Today I went to my old home. A gorgeous blue block in the middle of Faraday Street. Bikes were locked out the front. Plants grew from old tins perched on a window sill. I went to the alley and tried to see if my garden was still there. I couldn’t. I didn’t try very hard.

Here I once was. Here in this city I was for a time and now that I is no longer and that time is gone.

the blue house from faraday street

I remember my housewarming in the blue house. I’d moved from Northcote with a red door to Carlton with a blue house. My new housemates were not my type. Roughly 10 months later, they had all gone, I was still there. None of them came to the housewarming. Friends dribbled into the lounge room. I wasn’t then as generous and we contented ourselves on meagre hummus and dips. Somebody watched a YouTube video.

Many memories of Melbourne, within this house: meeting a lady and that night together in my room up the stairs, the window open and without a flyscreen, the curtain flapping in the breeze, leaves littering my doona like ash. Dinners with friends: meals of okonomiyaki, burgers, drinks. Friendships that came together like batter and formed cakes and others that crumbled.

But it’s not just the house. It’s who I was, where I was, how I was – a young man, new to this city, having left home, having left home. Away. First job. First move interstate. First sharehouse. A thousand things to learn.

Oh how I came to know this city! How I unravelled Northcote – learnt the bike routes, discovered the dumpsters, uncovered the best grocery stores. Soon I knew where to get lentils, the best places for muesli ingredients, where to go for haircuts. How I fell for Carlton – for five minute rides that would leave me in the city, with fifteen dumpling restaurants within smelling distance. I fell for Brunswick Street and its vegetarian restaurants, its musicians, its rolling inhabitants, the many, the pedestrian. And Carlton Gardens! How I jogged through you. How I ran from zombies or listened to Eminem and planted foot after foot after foot after foot after foot and circled you twice and soon 5km was run. Here I was first swooped by a magpie.

Ah, Melbourne! Tree-planting near Healesville, bushwalks elsewhere. Rides by the Yarra, lunches in Abbotsford, ukulele ensembles, vegan parmas, satirical songs about tram journeys.

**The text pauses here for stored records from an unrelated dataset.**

First-principles data

Q: What does DFT-PBEsol give for intermetallic TiRuAl₂ (space group F4̄3m, no. 216) (biaxial ε∥ = +2.25%, (111) plane) (remark: doubtful: the gap is so narrow that the bands may be inverted)?
A: The electron effective mass m* is 0.36 m₀.

Q: What does mBEEF give for Zn₂Cd₂Se₃Te (space group C2, no. 5) (biaxial ε∥ = -0.5%, (001) plane)?
A: The electron effective mass m* is 0.11 m₀.

Q: What does DFT-r2SCAN give for Lu₃Si₅N₉O (space group Pbcm, no. 57)?
A: The electron effective mass m* is 0.82 m₀.

Q: What does mBJ give for wolframite-type InVO4 (space group P2/c) (-1% biaxial strain in the (100) plane) (remark: doubtful)?
A: The electron effective mass m* is 4.29 m₀.

Task: estimate the DFT-PBEsol result for Zn₆S₂Te₃Se (space group P1, no. 1) (under 1 GPa pressure).
Answer: electron effective mass m* 0.11 m₀

Q: What does DFT-PBEsol give for CaGeSe₂O₈ (space group R3̄m, no. 166)?
A: The electron effective mass m* is 0.47 m₀.

Q: What does revTPSS give for ScCuS2 (space group R-3m)?
A: The electron effective mass m* is 0.68 m₀.

Task: estimate the DFT-r2SCAN result for the zinc nitride ZnN₆ (space group C2, no. 5) (biaxial ε∥ = -2%, (001) plane) (remark: doubtful).
Answer: electron effective mass m* 1.24 m₀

Q: What does DFT-PBEsol give for C on B's site in cubic BAs (space group F-43m) (neutral, 1 unpaired electron) (remark: rough, as its electronic state depends on the k-points; sensitive to a small gap between the defect's levels)?
A: The spring constant along the C–As axis for each of the 4 nearest As atoms is 5.2 eV/Å².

I worked here too. What was once a daily routine is now a faded memory, a few images: a standing desk, a dreaky elevator, a single meeting room with intermittent WiFi. Then work took me South East and I, for the first-time, broached Richmond, Hawthorn, Camberwell. Then work took me West and I crossed to Werribee and such and realised Melbourne was more, so much more, than just cafes and trams and bicycles and hip haircuts and fine gardens. Melbourne also has its hernias: far-flung suburbs sprawling into emptiness, thousands of inhabitants pushed out and kept out and left to fend for themselves – often by car, despite our Treasurer’s objections. A thousand or ten at the wheel, listening to radio, waiting sometimes hours just to make a right turn.

Oh Melbourne! Where I first made stuffed capsicums, where my bikes would crash, where I would find Commonground and love and what we might call success.

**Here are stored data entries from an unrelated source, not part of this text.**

Calculations on a lanthanum atom occupying a barium lattice site in ThCr2Si2-type BaFe2As2 (site fraction 1/5) with SCAN yield a near-Fermi-level density of states (DOS, window half-width ≈ 0.4 eV) of 0.750 states/eV per atom.

Calculations on an aluminum atom occupying a molybdenum lattice site in triclinic W2TiMoTe8 [P1, No. 1] (site fraction 1/4) with rev-vdW-DF2 yield a near-Fermi-level density of states (DOS, window half-width ≈ 0.4 eV) of 0.441 states/eV per atom.

With HSEsol, we obtain for a fluorine atom occupying a nitrogen lattice site in tetragonal La7BiSb2N2 [I4/mmm, No. 139] (25% F doping) a near-Fermi-level density of states (DOS, window half-width ≈ 0.4 eV) of 0.648 states/eV per atom.

Calculations on a neutral vacant sulfur site (site 2 of 3) in hexagonal TaMo3S6Se2 [P-6m2, No. 187] (48 atoms per supercell) with r2SCAN+D3(BJ) yield a near-Fermi-level density of states (DOS, window half-width ≈ 0.4 eV) of 0.245 states/eV per atom.

Calculations on a neutral vacant palladium site (7-fold site) in monoclinic Ca3Pd7Ag2 [C2/m, No. 12] (36 atoms per supercell) with HSE12s yield a near-Fermi-level density of states (DOS, window half-width ≈ 0.4 eV) of 0.266 states/eV per atom.

Calculations on tetragonal FeIr7 [I4/mmm, No. 139] with HSE06 hybrid DFT yield a near-Fermi-level density of states (DOS, window half-width ≈ 0.4 eV) of 0.578 states/eV per atom and a maximum spin magnetic moment on a single atom of 3.732 μB.

Calculations on hexagonal Hf2Al [P63/mmc, No. 194] with DFT-LDA yield a near-Fermi-level density of states (DOS, window half-width ≈ 0.4 eV) of 0.851 states/eV per atom.

With DFT-LDA, we obtain for PdAuSn4 [P4/mmm] a near-Fermi-level density of states (DOS, window half-width ≈ 0.4 eV) of 0.448 states/eV per atom.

I return to you someone else, a sequel to my former self. A wiser, worldlier, tighter being. Perhaps slightly more cynical, more wistful – not for who I was, but for a certain Quixotic ungainliness that didn’t know enough to regret itself.

Melbourne, I roam through you like an alumnus through the halls of the Alma Mater: grateful for the lessons, absorbed in memories, changed forever by those who taught me.